Before a unit starts reviving, the altar makes a special revive order. For the altar's very first hero it will be always 852027, for the second 852027+1, then 852027+2, etc, etc.
You need a queue like data strcuture, something where you can enqueue and dequeue data -- so each time when a building makes such a order from 852027 to 852027+4 (if max hero is 4) then the building gets into the queue.
The next thing what happens is that the event "a unit starts reviving" will fire. When this happens you put the reviving unit into data structure, a unit group, or so. You must bind the respective altar unit to the reviveable unit here. We use the queue from above to find the needed altar, it will be always the first one in the altar queue. (the altar can be un-queued now, so the next one moves at first position)
So now we basicly have a reviveable unit instance, and the respective altar binded to it.
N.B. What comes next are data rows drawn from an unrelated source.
Relaxed structures: GaAs

Films of GaAs with (110) faces were cut to different thicknesses. Each has the bulk's composition, and bare surfaces. The in-plane lattice was held at the bulk's, and all atoms relaxed.

The (110) surface of GaAs (F-43m), 4.0 Å film, relaxed in r2SCAN (VASP):
4
Lattice="5.6673 0 0 0 4.0074 0 0 0 15.0016" pbc="T T F"
As 4.04 0 6.262
Ga 3.044 2.004 7.211
Ga 0.21 0 7.791
As 1.207 2.004 8.74

The (110) surface of GaAs (F-43m), 10.0 Å film, relaxed in r2SCAN (VASP):
10
Lattice="5.6673 0 0 0 4.0074 0 0 0 21.0062" pbc="T T F"
As 4.317 0 6.264
Ga 3.129 2.004 6.932
Ga 5.528 0 8.425
As 1.288 2.004 8.502
As 4.167 0 10.503
Ga 2.729 2.004 10.503
As 1.288 2.004 12.505
Ga 5.528 0 12.581
Ga 3.129 2.004 14.074
As 4.317 0 14.742

The (110) surface of GaAs (F-43m), 16.0 Å film, relaxed in r2SCAN (VASP):
16
Lattice="5.6673 0 0 0 4.0074 0 0 0 27.0109" pbc="T T F"
As 4.351 0 6.25
Ga 3.167 2.004 6.931
Ga 5.575 0 8.402
As 1.332 2.004 8.511
As 4.196 0 10.467
Ga 2.769 2.004 10.526
Ga 5.599 0 12.481
As 1.349 2.004 12.521
As 4.182 0 14.49
Ga 2.765 2.004 14.53
Ga 5.602 0 16.485
As 1.362 2.004 16.543
As 4.165 0 18.5
Ga 2.741 2.004 18.609
Ga 0.334 0 20.08
As 1.517 2.004 20.761

The (110) surface of GaAs (F-43m), 22.0 Å film, relaxed in r2SCAN (VASP):
22
Lattice="5.6673 0 0 0 4.0074 0 0 0 33.0156" pbc="T T F"
As 4.364 0 6.256
Ga 3.179 2.004 6.936
Ga 5.589 0 8.407
As 1.345 2.004 8.514
As 4.214 0 10.474
Ga 2.788 2.004 10.522
Ga 5.618 0 12.49
As 1.367 2.004 12.514
As 4.207 0 14.502
Ga 2.792 2.004 14.51
Ga 5.624 0 16.508
As 1.372 2.004 16.508
As 4.207 0 18.514
Ga 2.792 2.004 18.505
Ga 5.618 0 20.526
As 1.367 2.004 20.501
As 4.214 0 22.541
Ga 2.788 2.004 22.493
As 1.345 2.004 24.502
Ga 5.589 0 24.609
Ga 3.179 2.004 26.08
As 4.364 0 26.76

Relaxed surfaces of In3Hf4C2 (P-6m2)

Miller indices refer to the conventional cell with roughly a = 3.3 Å, c = 17.5 Å. A slab's termination, or an adsorbate's site, needn't be the most stable one. Unless it was free, the lattice is the bulk crystal's, which may come from another functional.

A (0001) slab (2 C, 4 Hf and 3 In atoms), relaxed in r2SCAN:
9
Lattice="3.3225 0 0 -1.6612 2.8774 0 0 0 29.7237" pbc="T T F"
In 0 1.918 7.472
Hf 0 0 9.939
C 1.661 0.959 11.181
Hf 0 1.918 12.386
In 0 0 14.862
Hf 0 1.918 17.338
C 1.661 0.959 18.543
Hf 0 0 19.785
In 0 1.918 22.252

We can periodicly make a order for the altar forcing it to revive <unit>, and the function will return true if it succeded, and false, if not.
So, if the order returns false, it means it's still being revived, but if it returns true, it means it's not in the revive queue anymore. So it was either cancled, or what ever.
Then you can run your custom event here, that the altar canceled the revive.
There of course also need to be events that un-register the whole thing, in case a unit finished reviving, etc.
It's not really a straight forward way, but atm I wouldn't know a better one.